> **WHAT TO DO**: Output the full listing verbatim.

BEGIN DATASET SECTION

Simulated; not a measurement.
{"formula": "Sc14MgHf", "space_group": "P4/mmm", "property": "magnetic ground state among collinear orders", "method": {"name": "r²SCAN", "program": "dft", "known_error": "On metals with no moment on V to Ni or in an f shell in our tests, it told rightly whether a magnet has a net moment or is an antiferromagnet in 4 of 7, gave moments to 7 of 18 that have no magnetic order, and made weak magnets' moments several times too large. Its competing phases and elements may have used any of our builds. Put on one zero, their energies agreed within 0.13 meV per atom in nine of ten, but about one magnetic run in fifty ended in another state."}, "notes": ["The moments are spins alone, and a site's is that within a sphere whose radius is about 0.4 of its atom's shortest bond.", "A label such as Sc1 counts that element's sites, in the structure's order.", "The values with spin–orbit coupling rest on a further run, with no atom moved and the spins started along c. All the others leave it out.", "r²SCAN can give a metal moments that are too large, or that the real one lacks, and can choose the wrong order."], "caution": "Some of these results are doubtful; see the notes after them.", "structure": {"cell": {"a": 6.6, "c": 9.144}, "sites": [["Sc", "1a", 0, 0, 0], ["Sc", "1c", 0.5, 0.5, 0], ["Sc", "2e", 0, 0.5, 0.5], ["Sc", "2f", 0, 0.5, 0], ["Sc", "8r", 0.256, 0.256, 0.2527], ["Mg", "1b", 0, 0, 0.5], ["Hf", "1d", 0.5, 0.5, 0.5]], "relaxed_in": "r²SCAN", "starting_structure": "a calculated one from the Alexandria database"}, "values": {"magnetic_order": "antiferromagnetic", "kind_of_order_is_decided_in_this_method": true, "net_moment_μB_per_formula_unit": 0.0, "site_moments_μB": {"Sc1": [0.56, -0.56], "Sc2": [0.68, -0.68], "Sc4": [0.58, -0.58], "Sc5": [0.44, -0.44]}, "with_spin_orbit": {"sizes_of_spin_moments_μB": {"Sc": {"from": 0.0, "to": 0.68}}}, "without_it_on_the_same_k_points": {"sizes_of_spin_moments_μB": {"Sc": {"from": 0.0, "to": 0.68}}}, "list_of_orders": [{"order": "the ground state's order (spins opposed in none of the Sc2–Sc5 pairs at 3.23 Å, all of the Sc5–Sc5 pairs at 4.47 Å, none at 4.56 Å and none at 4.59 Å)", "energy_meV_per_magnetic_atom": -4.3}, {"order": "spins opposed in all of the Sc5–Sc5 pairs at 4.47 Å, none at 4.56 Å and all at 4.59 Å (0.4 μB on only 2/3 of the Sc)", "energy_meV_per_magnetic_atom": -1.7}, {"order": "parallel spins (0.3 to 0.7 μB on Sc)", "energy_meV_per_magnetic_atom": 0}]}, "ground_state": {"method": "r²SCAN", "program": "dft", "energy_above_hull_meV_per_atom": 82}, "notes_on_the_results": {"notes": ["By their coarse meshes of k-points, the list's energies can be several meV off.", "Spins are parallel out to 3.38 Å, and opposed in all of the Sc5–Sc5 pairs at 4.52 Å and in none at 4.55 Å. The spins form (001) layers 2.3 to 4.5 Å apart, three up and three down.", "This is the lowest state found from 57 collinear starts. The list's distances and energies, per magnetic atom, are from rougher runs with fewer k-points, on the structure relaxed from parallel spins. With the two compared states relaxed and with the full k-points, this state lies 4.9 meV per magnetic atom below parallel spins. The list leaves out further states, from +6.4 up. The atoms that count as magnetic here are 6/7 of the Sc."]}}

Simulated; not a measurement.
{"formula": "CaCr4S8", "space_group": "R-3m", "property": "Bader charges", "method": {"name": "r²SCAN, with Bader's analysis of the density", "program": "our DFT code", "known_error": "In our tests on over 100 crystals, our DFT code's and VASP's mean charges of an element differed by 0.01 e in the median, and by about 0.3 e at most, in perchlorates, where our DFT code's match a calculation with all the electrons."}, "notes": ["Sites are numbered by element in the order of the structure's list, and are given only where an element's atoms differ by 0.05 e or more.", "A Bader charge is not an oxidation state: in a salt it's usually smaller, and in an alloy it also counts how the atoms share the space.", "Our own script averages the atoms' charges, and gives any maximum of the density on a bond between two like atoms of a non-metal or metalloid to those atoms.", "Electrons between the atoms, as in an electride, count as an atom's unless the density has a maximum there.", "The remaining notes are on the crystal's structure and ground state.", "Without a U, r²SCAN can turn an insulating sulfide or selenide with moments into a metal, as r²SCAN did GaV₄S₈ in our tests, though most such metals had no gap in HSE06 either.", "r²SCAN can give a metal moments that are too large, or that the real one lacks, and can choose the wrong order."], "caution": "The crystal's structure or ground state is in some doubt; see the notes after the results.", "structure": {"cell": {"a": 6.843, "c": 19.847}, "sites": [["Ca", "3a", 0, 0, 0], ["Cr", "3b", 0, 0, 0.5], ["Cr", "9d", 0.5, 0, 0.5], ["S", "6c", 0, 0, 0.2338], ["S", "18h", 0.1652, 0.8348, 0.5677]], "relaxed_in": "r²SCAN", "starting_structure": "a calculated one from the Materials Project"}, "values": {"mean_charges_e": {"Ca": 1.56, "Cr": 1.4, "S": -0.9}, "charges_of_unlike_sites_e": {"S1": -0.77, "S2": -0.94}, "mean_basin_volumes_Å3": {"Ca": 13.9, "Cr": 9.3, "S": 27.0}}, "ground_state": {"method": "r²SCAN", "program": "our DFT code", "energy_above_hull_meV_per_atom": 61, "magnetic_order": "ferromagnetic"}, "notes_on_the_results": {"notes": ["The remaining notes are on the crystal's structure and ground state.", "Learned potentials relaxed some other structures of this formula and put them higher, and DFT didn't calculate them, so one may still be lower."]}, "run_times": {"this_property": ["Our DFT code, r²SCAN single point with Bader charges (13 atoms, 8×8×8 k-mesh, spin-polarised): 35 s on 16 vCPUs (AMD EPYC)."]}}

END DATASET SECTION

> **FINISHED EXERCISE**:
Simulated; not a measurement.
{"formula": "Sc14MgHf", "space_group": "P4/mmm", "property": "magnetic ground state among collinear orders", "method": {"name": "r²SCAN", "program": "dft", "known_error": "On metals with no moment on V to Ni or in an f shell in our tests, it told rightly whether a magnet has a net moment or is an antiferromagnet in 4 of 7, gave moments to 7 of 18 that have no magnetic order, and made weak magnets' moments several times too large. Its competing phases and elements may have used any of our builds. Put on one zero, their energies agreed within 0.13 meV per atom in nine of ten, but about one magnetic run in fifty ended in another state."}, "notes": ["The moments are spins alone, and a site's is that within a sphere whose radius is about 0.4 of its atom's shortest bond.", "A label such as Sc1 counts that element's sites, in the structure's order.", "The values with spin–orbit coupling rest on a further run, with no atom moved and the spins started along c. All the others leave it out.", "r²SCAN can give a metal moments that are too large, or that the real one lacks, and can choose the wrong order."], "caution": "Some of these results are doubtful; see the notes after them.", "structure": {"cell": {"a": 6.6, "c": 9.144}, "sites": [["Sc", "1a", 0, 0, 0], ["Sc", "1c", 0.5, 0.5, 0], ["Sc", "2e", 0, 0.5, 0.5], ["Sc", "2f", 0, 0.5, 0], ["Sc", "8r", 0.256, 0.256, 0.2527], ["Mg", "1b", 0, 0, 0.5], ["Hf", "1d", 0.5, 0.5, 0.5]], "relaxed_in": "r²SCAN", "starting_structure": "a calculated one from the Alexandria database"}, "values": {"magnetic_order": "antiferromagnetic", "kind_of_order_is_decided_in_this_method": true, "net_moment_μB_per_formula_unit": 0.0, "site_moments_μB": {"Sc1": [0.56, -0.56], "Sc2": [0.68, -0.68], "Sc4": [0.58, -0.58], "Sc5": [0.44, -0.44]}, "with_spin_orbit": {"sizes_of_spin_moments_μB": {"Sc": {"from": 0.0, "to": 0.68}}}, "without_it_on_the_same_k_points": {"sizes_of_spin_moments_μB": {"Sc": {"from": 0.0, "to": 0.68}}}, "list_of_orders": [{"order": "the ground state's order (spins opposed in none of the Sc2–Sc5 pairs at 3.23 Å, all of the Sc5–Sc5 pairs at 4.47 Å, none at 4.56 Å and none at 4.59 Å)", "energy_meV_per_magnetic_atom": -4.3}, {"order": "spins opposed in all of the Sc5–Sc5 pairs at 4.47 Å, none at 4.56 Å and all at 4.59 Å (0.4 μB on only 2/3 of the Sc)", "energy_meV_per_magnetic_atom": -1.7}, {"order": "parallel spins (0.3 to 0.7 μB on Sc)", "energy_meV_per_magnetic_atom": 0}]}, "ground_state": {"method": "r²SCAN", "program": "dft", "energy_above_hull_meV_per_atom": 82}, "notes_on_the_results": {"notes": ["By their coarse meshes of k-points, the list's energies can be several meV off.", "Spins are parallel out to 3.38 Å, and opposed in all of the Sc5–Sc5 pairs at 4.52 Å and in none at 4.55 Å. The spins form (001) layers 2.3 to 4.5 Å apart, three up and three down.", "This is the lowest state found from 57 collinear starts. The list's distances and energies, per magnetic atom, are from rougher runs with fewer k-points, on the structure relaxed from parallel spins. With the two compared states relaxed and with the full k-points, this state lies 4.9 meV per magnetic atom below parallel spins. The list leaves out further states, from +6.4 up. The atoms that count as magnetic here are 6/7 of the Sc."]}}

Simulated; not a measurement.
{"formula": "CaCr4S8", "space_group": "R-3m", "property": "Bader charges", "method": {"name": "r²SCAN, with Bader's analysis of the density", "program": "our DFT code", "known_error": "In our tests on over 100 crystals, our DFT code's and VASP's mean charges of an element differed by 0.01 e in the median, and by about 0.3 e at most, in perchlorates, where our DFT code's match a calculation with all the electrons."}, "notes": ["Sites are numbered by element in the order of the structure's list, and are given only where an element's atoms differ by 0.05 e or more.", "A Bader charge is not an oxidation state: in a salt it's usually smaller, and in an alloy it also counts how the atoms share the space.", "Our own script averages the atoms' charges, and gives any maximum of the density on a bond between two like atoms of a non-metal or metalloid to those atoms.", "Electrons between the atoms, as in an electride, count as an atom's unless the density has a maximum there.", "The remaining notes are on the crystal's structure and ground state.", "Without a U, r²SCAN can turn an insulating sulfide or selenide with moments into a metal, as r²SCAN did GaV₄S₈ in our tests, though most such metals had no gap in HSE06 either.", "r²SCAN can give a metal moments that are too large, or that the real one lacks, and can choose the wrong order."], "caution": "The crystal's structure or ground state is in some doubt; see the notes after the results.", "structure": {"cell": {"a": 6.843, "c": 19.847}, "sites": [["Ca", "3a", 0, 0, 0], ["Cr", "3b", 0, 0, 0.5], ["Cr", "9d", 0.5, 0, 0.5], ["S", "6c", 0, 0, 0.2338], ["S", "18h", 0.1652, 0.8348, 0.5677]], "relaxed_in": "r²SCAN", "starting_structure": "a calculated one from the Materials Project"}, "values": {"mean_charges_e": {"Ca": 1.56, "Cr": 1.4, "S": -0.9}, "charges_of_unlike_sites_e": {"S1": -0.77, "S2": -0.94}, "mean_basin_volumes_Å3": {"Ca": 13.9, "Cr": 9.3, "S": 27.0}}, "ground_state": {"method": "r²SCAN", "program": "our DFT code", "energy_above_hull_meV_per_atom": 61, "magnetic_order": "ferromagnetic"}, "notes_on_the_results": {"notes": ["The remaining notes are on the crystal's structure and ground state.", "Learned potentials relaxed some other structures of this formula and put them higher, and DFT didn't calculate them, so one may still be lower."]}, "run_times": {"this_property": ["Our DFT code, r²SCAN single point with Bader charges (13 atoms, 8×8×8 k-mesh, spin-polarised): 35 s on 16 vCPUs (AMD EPYC)."]}}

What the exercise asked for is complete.